Analysts, on average, expect 2005 operating earnings of $4.29 a share, according to Thomson First Call.

"Fundamentally 2006 should be a good year with good topline growth and solid underwriting margins," he said.

But Wheeler said the company does face some headwinds from the low interest rate environment that will compress its investment spread and bring down the yield on its general accounts.

But Fox-Pitt Kelton's Nadel said that the fact that the company isn't lowering its guidance despite its cautious views about the interest rate environment suggest that the company expects other areas of the business to outperform.

Executives were bullish about the prospects for the company's international business, although it only comprises between 8 percent to 10 percent of MetLife's overall earnings. -

William Toppeta, president of the company's international operations, said the Travelers acquisition opened up markets in established economies such as Japan and the European Union. He said the transaction allowed the company to broaden its reach in Brazil, China and Hong Kong and increased MetLife's international customer base to 15 million from 9 million.

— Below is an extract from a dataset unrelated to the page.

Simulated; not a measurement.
{"formula": "LiCaBi", "space_group": "P-62m", "property": "relaxed structure and formation energy", "method": {"name": "r²SCAN+rVV10", "program": "dft"}, "notes": ["A learned potential took the relaxation's first steps, and DFT finished it. No distortion of lower symmetry was looked for, except any that an order of spins or orbitals brings, so the crystal may be unstable against one.", "The values with spin–orbit coupling rest on a further run, with no atom moved. All the others leave it out. In our tests on four compounds of Pb, formation energies lay 0.12 eV per atom below measured enthalpies on average without the coupling, and 0.03 below with it.", "The hull is built from a list of measured and predicted phases of these elements, in the same method. Most of those were relaxed by a learned potential and then loosely by DFT, which in a few left the potential's cell as it was.", "Without spin–orbit coupling, which lowers free atoms of Tl, Pb, Bi and Po, the cohesive energy is too high.", "A label such as Bi1 counts that element's sites, in the structure's order.", "The formation energy is relative to bcc Li, fcc Ca and rhombohedral Bi.", "Its two gaps alone don't show whether spin–orbit coupling has inverted the bands.", "Without spin–orbit coupling, the gap in r²SCAN+rVV10 of a compound of Pb, Bi or Po can be far wider than the real one, as it is in PbTe and Bi₂Te₃.", "With spin–orbit coupling a gap in r²SCAN+rVV10 is usually too narrow, unless the bands are inverted, so it needn't be nearer the real one than the gap without."], "structure": {"cell": {"a": 7.661, "c": 4.626}, "sites": [["Li", "3f", 0.2365, 0, 0], ["Ca", "3g", 0.5748, 0, 0.5], ["Bi", "1b", 0, 0, 0.5], ["Bi", "2c", "1/3", "2/3", 0]], "relaxed_in": "r²SCAN+rVV10", "before_relaxation": {"source": "a calculated one from the Open Quantum Materials Database", "space_group": "P-62m", "cell": {"a": 7.675, "c": 4.653}, "sites": [["Li", "3f", 0.235, 0, 0], ["Ca", "3g", 0.5721, 0, 0.5], ["Bi", "1b", 0, 0, 0.5], ["Bi", "2c", "1/3", "2/3", 0]]}}, "values": {"formation_energy_eV_per_atom": -0.962, "energy_above_hull_meV_per_atom": 6, "cohesive_energy_eV_per_atom": 3.09, "band_gap_eV": 1.08, "gap_is_direct": true, "least_direct_gap_eV": 1.08, "density_g_per_cm3": 5.42, "volume_Å3_per_atom": 26.12, "magnetic_order": "none", "formation_energy_with_spin_orbit_eV_per_atom": -0.939, "band_gap_with_spin_orbit_eV": 0.56, "least_direct_gap_with_spin_orbit_eV": 0.56, "dimensions_of_bonding": 3, "is_polar": false, "nearest_neighbours_Å": {"Li–Bi": 2.94, "Ca–Bi": 3.25}, "neighbours": {"Li": "4 Bi (2 at 2.94 and 2 at 2.99 Å), 2 Li at 3.14 Å and 6 Ca (2 at 3.47 and 4 at 3.65 Å)", "Ca": "5 Bi (4 at 3.25 and 1 at 3.26 Å), 6 Li (2 at 3.47 and 4 at 3.65 Å) and 4 Ca at 3.96 Å", "Bi1": "6 Li at 2.94 Å and 3 Ca at 3.26 Å", "Bi2": "3 Li at 2.99 Å and 6 Ca at 3.25 Å"}, "lowest_mixture_of_other_formulas": [{"formula": "Li4CaBi2", "space_group": "R-3m", "share_of_atoms": 0.583, "formation_energy_eV_per_atom": -0.759, "structure_is_from": "Alexandria"}, {"formula": "Ca3Bi2", "space_group": "Pnma", "share_of_atoms": 0.417, "formation_energy_eV_per_atom": -1.056, "structure_is_from": "our own calculations"}], "energy_above_that_mixture_meV_per_atom": -80}, "notes_on_the_results": {"notes": ["The crystal lies 6 meV per atom above another structure of this formula, one from the Materials Project in space group Pnma. That structure has a formation energy of −0.968 eV per atom and 25.7 Å³ per atom, and is listed with 12 atoms in its primitive cell. On its own mesh of k-points, that structure's gap is 0.9 eV in r²SCAN+rVV10 (a full calculation, which looks between those k-points, may find it up to 1 eV narrower, or closed). The Materials Project or the COD lists a sample in that space group.", "No moments survive from a start with parallel spins.", "The band gap is direct, at Γ."], "on_the_method": {"known_error": "On compounds with a large volume per atom in our tests, it missed measured formation enthalpies by 0.06 eV per atom and volumes by 1.7% on average. Its competing phases and elements may have used any of our builds. Put on one zero, their energies agreed within 0.13 meV per atom in nine of ten, but about one magnetic run in fifty ended in another state."}}, "run_times": {"relaxation_and_ground_state": ["The learned potential PET-MAD, first guess at the structure, which DFT may not use (9 atoms): 15 s on 4 vCPUs (AMD EPYC).", "r²SCAN+rVV10 single point, 3 runs (9 atoms): from 7 s (45 k-points) to 19 s (200 k-points) on 4 vCPUs (Intel Xeon), summing to 45 s.", "r²SCAN+rVV10 relaxation (9 atoms, 45 k-points, 6 steps): 23 s on 4 vCPUs (Intel Xeon).", "r²SCAN+rVV10 single point with band energies, 2 runs (9 atoms, 45 k-points): 11 s (bands at 3 k-points) and 19 s (bands at 47 k-points) on 4 vCPUs (Intel Xeon).", "r²SCAN+rVV10+SOC single point with band energies, 2 runs (9 atoms, 45 k-points): 11 s (bands at 8 k-points) and 11 s (with a search for the band edges over many further k-points) on 16 vCPUs (Intel Xeon).", "Together these used 13 vCPU-minutes."]}}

"We're halfway to our goal of 30 million outside of the U.S. by 2010," he said.

Toppeta said the company sees 2005 operating earnings of $220 million to $240 million, up from $165 million in 2004.

He added that the company expects to invest $125 million in the international business next year, up from $87 million in 2005. Among its expected initiatives, MetLife will launch a wealth management business in the U.K. next year as well as a pension business in Mexico.

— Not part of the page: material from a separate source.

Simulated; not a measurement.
{"step": "cyclo[C(CCO)CCHCHCH]* → cyclo[C(C)CCHCHCH]* + CO*", "face": "Rh(211)", "about": "Part of a network of reactions for the thermal atomic layer deposition of Rh on itself. The slab was cut from the crystal at rev-vdW-DF2's lattice (a = 3.811 Å), and is 8.4 Å thick, with its lowest 50% of atoms held. It has (111) terraces three atoms wide, between (100) steps. In rev-vdW-DF2's tests of this slab with Cl, CO and an adatom, a finer k-mesh than the energies' moved an energy of adsorption by up to 0.02 eV (1.3%), a wider cell (where the site was the same) by 0.006 eV (0.4%), and more held layers by 0.03 eV (1.7%), where the percentages are of those energies' mean size. The clean slab has no moment in rev-vdW-DF2, but r²SCAN+rVV10 has a magnetic state that is 2 meV an atom lower, which isn't used.", "method": "Plane-wave PAW DFT in our DFT code. rev-vdW-DF2 made the structures and vibrations, from starts that learned potentials proposed, and r²SCAN+rVV10, optB88-vdW and RPBE are single points on those structures. optB88-vdW is close kin to rev-vdW-DF2, so their agreement shows little, and RPBE has no dispersion, so it binds large fragments too weakly. A star marks what is adsorbed. Each fragment is alone in its cell on a clean face, where a film that grows is crowded and rough. Energies are electronic, with no zero-point energy unless they say so. The slab is Rh72, with its lowest 36 atoms held, in a cell of 1.07 nm² by 25 Å, with a dipole correction. Its k-mesh is 2×2 shifted for structures and 3×3 for energies, which are extrapolated from a Gaussian smearing of 0.2 eV. Each energy had a search for lower electronic states. rev-vdW-DF2's also tested for a magnet, and the other methods have spin only where it found one. Reactants and products are each at their lowest found, and apart, from runs that aren't among those timed here. Atoms count as bonded within 1.22 times the sum of their covalent radii plus 0.1 Å, and hollows of different stacking aren't told apart.", "search": "The learned potential PET-MAD began 18 scans and 40 guesses with the bonds half made, and refined the lowest, which it also tried at 24 other places. Another learned potential climbed from 32 copies of the lowest tops. DFT tried 1 of the lowest paths, and a lower one may exist. Moves between sites and conformers are taken to be faster than the step. One calculator jumped between all these structures, which is the likely cause of any warning on its trajectory's energy.", "known_errors": ["Against 15 barriers of small molecules on Ru, Rh, Ir and NiAl, derived from measurements (three are those of functionals that match molecular beams, one of them RPBE), the mean absolute error was 0.41 eV (46% of the mean size) in rev-vdW-DF2, 0.50 (55%) in r²SCAN+rVV10, 0.35 (39%) in optB88-vdW and 0.16 (18%) in RPBE. On average rev-vdW-DF2 put the 7 from the gas 0.56 eV (77%) too low, the 5 splittings on the surface 0.29 eV (31%) too low and the 3 recombinations 0.28 eV (22%) too high. In rev-vdW-DF2, 29 differences between them of over 0.2 eV (0.87 on average) were 58% off, and 86% had the right sign. So rev-vdW-DF2 missed our pass mark (0.2 eV and 25%, with differences under 50% off and 85% right in sign). RPBE met it. Trends between faces are barely tested. No measured case had a halogen, a precursor or a large ligand, or was on Mo or a silicide.", "A random 162 steps were searched again on PET-MAD alone, about three times as hard and from another seed. In rev-vdW-DF2 its top was over 0.1 eV lower (about 14% of a typical barrier) in 24, and that much higher in 11. Only 10 of the lower ones were converged saddles that lead to the products, and those were at most 0.5 eV lower.", "As a test of the program alone, VASP made r²SCAN+rVV10 single points on the same structures for 83 steps of smaller fragments without spin. Its barriers differed from our DFT code's by a mean 0.003 eV (0.5% of their mean size), and by at most 0.01."], "outcome": "The top is a saddle that was converged on DFT's forces, with a negative curvature along its mode. DFT relaxations from its two sides gave the structures before and after it.", "top_above_the_reactants_eV": {"rev-vdW-DF2": 0.37, "r²SCAN+rVV10": 0.37, "optB88-vdW": 0.41, "RPBE": 0.36, "range": "0.05 eV, 13% of their mean size (0.04 eV without RPBE)"}, "reaction_energy_eV": {"rev-vdW-DF2": -0.69, "r²SCAN+rVV10": -0.76, "optB88-vdW": -0.7, "RPBE": -0.91, "range": "0.22 eV, 29% of their mean size (0.07 eV without RPBE)", "signs": "agree"}, "rates": {"about": "By transition-state theory, at kT/h over the highest in free energy of the top and the two sides, with no tunnelling, diffusion or count of equivalent paths. Where two fragments meet, a constant is per site, and is to be multiplied by both coverages. The adsorbate's atoms vibrate harmonically on a rigid slab, with imaginary modes and those under 50 cm⁻¹ raised to that, which understates the entropy of what is loosely bound.", "°C": [200, 300, 400], "forward": {"rev-vdW-DF2_zero_point_change_to_the_top_eV": -0.05, "rev-vdW-DF2_prefactor_over_the_top_at_300_°C_per_s": "7.3e+12", "log10_rate_constant_per_s": {"rev-vdW-DF2": [9.3, 10.0, 10.5], "r²SCAN+rVV10": [9.4, 10.0, 10.5], "optB88-vdW": [9.0, 9.7, 10.2], "RPBE": [9.5, 10.1, 10.6], "range": [0.5, 0.4, 0.4], "range_without_RPBE": [0.4, 0.3, 0.3]}}, "backward": {"rev-vdW-DF2_zero_point_change_to_the_top_eV": -0.02, "rev-vdW-DF2_prefactor_over_the_top_at_300_°C_per_s": "3.6e+12", "log10_rate_constant_per_s": {"rev-vdW-DF2": [1.5, 3.4, 4.8], "r²SCAN+rVV10": [0.7, 2.8, 4.3], "optB88-vdW": [1.0, 3.0, 4.5], "RPBE": [-0.8, 1.6, 3.2], "range": [2.3, 1.8, 1.6], "range_without_RPBE": [0.8, 0.6, 0.5]}}}, "in_rev-vdW-DF2": {"apart": {"cyclo[C(CCO)CCHCHCH]*": "C to 2 Rh (×3); C to 1 Rh (×3); C to 3 Rh", "cyclo[C(C)CCHCHCH]*": "C to 3 Rh; C to 1 Rh (×4); C to 2 Rh", "CO*": "C to 2 Rh"}, "along_the_path": {"before": {"eV_against_the_top_on_the_structures_mesh": -0.37, "parting_C2–C3_Å": 1.49, "bonded": "C to 2 Rh (×3); C to 1 Rh (×3); C to 3 Rh"}, "top": {"eV_against_the_top_on_the_structures_mesh": 0.0, "parting_C2–C3_Å": 1.85, "bonded": "C to 2 Rh; C to 3 Rh (×2); C to 1 Rh (×4)"}, "after": {"eV_against_the_top_on_the_structures_mesh": -1.09, "parting_C2–C3_Å": 3.77, "bonded": "C to 2 Rh (×2); C to 3 Rh; C to 1 Rh (×4)"}}, "at_the_top": {"bonds_to_the_slab_Å": {"C2–Rh(s)": [1.99, 2.23], "C3–Rh(s)": [1.96, 2.15, 2.16], "C4–Rh(s)": [2.25], "C5–Rh(s)": [1.99, 2.38, 2.48], "C6–Rh(s)": [2.32], "C8–Rh(s)": [2.25], "C10–Rh(s)": [2.09]}, "own_bonds_Å": {"O1–C2": 1.19, "C2–C3": 1.85, "C3–C4": 1.45, "C4–C5": 1.48, "C5–C6": 1.47, "C6–C8": 1.44, "C4–C10": 1.47, "C8–C10": 1.46}, "bader_charge_e": -0.88, "bader_charges_e": {"O1": -1.08, "C2": 0.82, "C3": -0.29, "C4": -0.06, "C5": -0.2, "C6": -0.1, "C8": -0.1, "C10": -0.1}, "work_function_eV": {"clean": 5.15, "with_it": 4.91}, "d_band_centre_of_the_bonded_atoms_when_clean_eV": -1.77, "largest_move_of_a_slab_atom_Å": 0.19, "wavenumbers_cm-1": "426i 87 149 176 222 246 278 309 324 370 388 479 559 570 603 706 742 763 782 842 896 966 1017 1051 1127 1177 1273 1291 1314 1696 3061 3082 3095", "structure_Å": "O1 0.00 0.00 1.93; C2 0.10 -0.64 0.92; C3 1.82 -0.77 0.26; C4 2.44 -1.94 0.85; C5 3.84 -2.27 0.52; C6 4.12 -3.56 1.18; H7 5.13 -3.87 1.44; C8 2.94 -3.99 1.88; H9 2.94 -4.69 2.72; C10 1.88 -3.00 1.69; H11 1.12 -2.81 2.46; Rh(s) 0.37 -0.21 -1.24; Rh(s) -1.05 -1.99 0.04; Rh(s) 2.46 -1.98 -1.40; Rh(s) 2.82 0.68 -0.62; Rh(s) 4.57 -3.67 -1.40; Rh(s) 4.95 -1.10 -0.63; Rh(s) 3.13 -5.36 0.11; Rh(s) 0.92 -3.83 0.03"}}, "run_times": ["a search for a fragment's poses with the learned potential PET-MAD (83 atoms): 923 s on 16 vCPUs (AMD EPYC).", "a search for a step's saddles with the learned potential PET-MAD (83 atoms): 765 s on 16 vCPUs (Intel Xeon).", "rev-vdW-DF2 search for a saddle and its ends in our DFT code, with the learned potential PET-MAD choosing the steps (83 atoms): 952 s on 16 vCPUs (Intel Xeon).", "rev-vdW-DF2 relaxation of a slab in our DFT code (72 atoms): 34 s on 16 vCPUs (AMD EPYC).", "rev-vdW-DF2 single point on a slab in our DFT code, with a search for lower electronic states, 3 runs (72 to 83 atoms): 25 to 1,080 s each on 16 vCPUs (AMD EPYC, Intel Xeon).", "r²SCAN+rVV10 single point on a slab in our DFT code, with a search for lower electronic states, 2 runs (72 to 83 atoms): 122 to 267 s each on 16 vCPUs (AMD EPYC).", "optB88-vdW single point on a slab in our DFT code, with a search for lower electronic states, 2 runs (72 to 83 atoms): 38 to 79 s each on 16 vCPUs (AMD EPYC).", "RPBE single point on a slab in our DFT code, with a search for lower electronic states, 2 runs (72 to 83 atoms): 29 to 64 s each on 16 vCPUs (AMD EPYC, Intel Xeon).", "searches for saddles and their ends with a learned potential, and not DFT (83 atoms): 30 s on one shared H100.", "rev-vdW-DF2 force constants of an adsorbate by finite differences in our DFT code, 2 runs (83 atoms): 505 to 1,201 s each on 16 vCPUs (AMD EPYC, Intel Xeon)."]}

The company will also consider "opportunistic" acquisitions and join ventures going forward but only if potential deals will prove to be accretive for the company, he said.

For the fourth quarter, Wheeler said the company expects to earn 99 cents to $1.04 a share, hurt in part by the impact of Hurricane Wilma on its auto and home business, as well as an additional pretax cost of $66 million from the integration of the Travelers deal.

William Mullaney, president of the company's auto and home business, said the company is setting aside more money in its catastrophe budget to deal with the expectation of increasingly severe hurricanes going forward.

In addition, Mullaney said the company is buying more reinsurance, even as it expects reinsurance costs to rise, and MetLife will also reassess its exposure to catastrophe-prone areas.

"If there is overexposure, we will take steps to reduce that exposure," he said.

Looking ahead, he said the company expects Travelers to be "significantly accretive" in 2006, but MetLife does expect to incur another $40 million to $45 million in integration costs from the acquisition, largely in the first half of the year.